Postscript Sunday 29 September 1940

This may be the most famous of Priestley’s Postscript broadcasts on the BBC, certainly among the people of West Yorkshire.

Priestley told his listeners about the aftermath of an air-raid in Bradford, where he had grown up.  He found the comparatively minor damage more shocking than anything he had seen in the London Blitz because, as he said, of the collision of “the safe and shining world of my childhood, and this lunatic and insecure world of today”.

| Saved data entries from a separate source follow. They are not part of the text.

First-principles data

When tetragonal TiMoCu in P4/nmm, no. 129 is calculated with optPBE-vdW, the electronic density of states near the Fermi level (within about 0.2 eV) is 0.553 states/eV per atom.
We ran HSE06 on trigonal Ta2Ti3C2N3 in P3m1, no. 156 (in the unit cell of Ta2Mo3C2N3) and found that its computed bandgap energy is 0.0 eV.
When trigonal Sr2CaO3 in P-3m1, no. 164 is calculated with PBEsol, the Debye characteristic temperature from elastic data is 489.2 K.
We ran HSE06 on cubic BaMg3O4 in Pm-3m, no. 221 and found that its computed bandgap energy is 1.5 eV.
When monoclinic Rb2LaScS4 in P2/m, no. 10 is calculated with PBEsol, the hole conductivity effective mass (directional harmonic mean) is 0.613 m₀, the shear modulus (VRH average) is 26.38 GPa, the Young's modulus (Voigt–Reuss–Hill average) is 66.32 GPa, the ν (Hill average) is 0.257 and the polycrystalline P-wave velocity is 4.634 km/s.
When tetragonal LiYS2 in I41/amd, no. 141 (-1.6% (001) biaxial strain) is calculated with r2SCAN, the cell volume per atom is 20 Å3/atom.
We ran HSE06 on orthorhombic ZnGeO3 (zinc metagermanate) in Pmma, no. 51 (remark: doubtful: it includes the strain energy of another functional's geometry) and found that its ΔEf is -1.6 eV/atom.
We ran HSEsol on orthorhombic Al3TaO7 in C2221, no. 20 and found that its lowest optical phonon frequency at Γ (imaginary shown as negative) is -277.3 cm-1.
When orthorhombic NbGe2 (niobium digermanide) in Fddd, no. 70 is calculated with r2SCAN, the electrical resistivity at 300 K is 44 μΩ·cm. As measured, NbGe2 (P6222) has a resistivity of 118 μΩ cm (polycrystal, hot-pressed).
We ran SCAN+rVV10 on orthorhombic Cs2Te (cesium telluride) in Pnma, no. 62 and found that its cell volume per atom is 51 Å3/atom.
We ran MGGAC on calcite (calcium carbonate) and found that its computed bandgap energy is 6.2 eV.
We ran r2SCAN+rVV10 on tetragonal Y2NiAuC in P4/mmm, no. 123 (in the unit cell of Y2NiCuC) and found that its magnetization M is 0.0 μB per atom.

But to Priestley’s delight, one of the most exciting shops of his boyhood had survived: a pie-shop, whose window featured a giant pie which mysteriously steamed all day.  The shop window was boarded up, but through it, Priestley could glimpse “the great pie, still brown, crisp, succulent, and steaming away like mad.  Every puff and jet of that steam defied Hitler, Goering and the whole gang of them.  It was glorious”.  In the broadcast, the pie became a symbol of everyday life and normality in defiance of the turmoil of the world, part of what Priestley called “the bright little thread of common humanity”.

He learned from the shop-owner that the pie had been put away in the back and so had escaped harm.  The owner was at first brusque with Priestley, but after his wife recognised Priestley’s distinctive voice, he became more friendly and told Priestley the secret of the pie’s steam.  Of course, Priestley could not share the secret with his listeners …

A Postscript to a Postscript:  The shop was Roberts’ Pie Shop, and the air-raid took place on 31 August.  Bradford fortunately escaped heavy bombing during the War: this raid caused a great deal of damage to property, including Rawson Market, the Odeon Cinema and Lingards department store, but few casualties.  Sadly, although the shop and the pie survived the Blitz, they did not survive the postwar city centre redevelopment.  The location is now part of the Kirkgate Centre.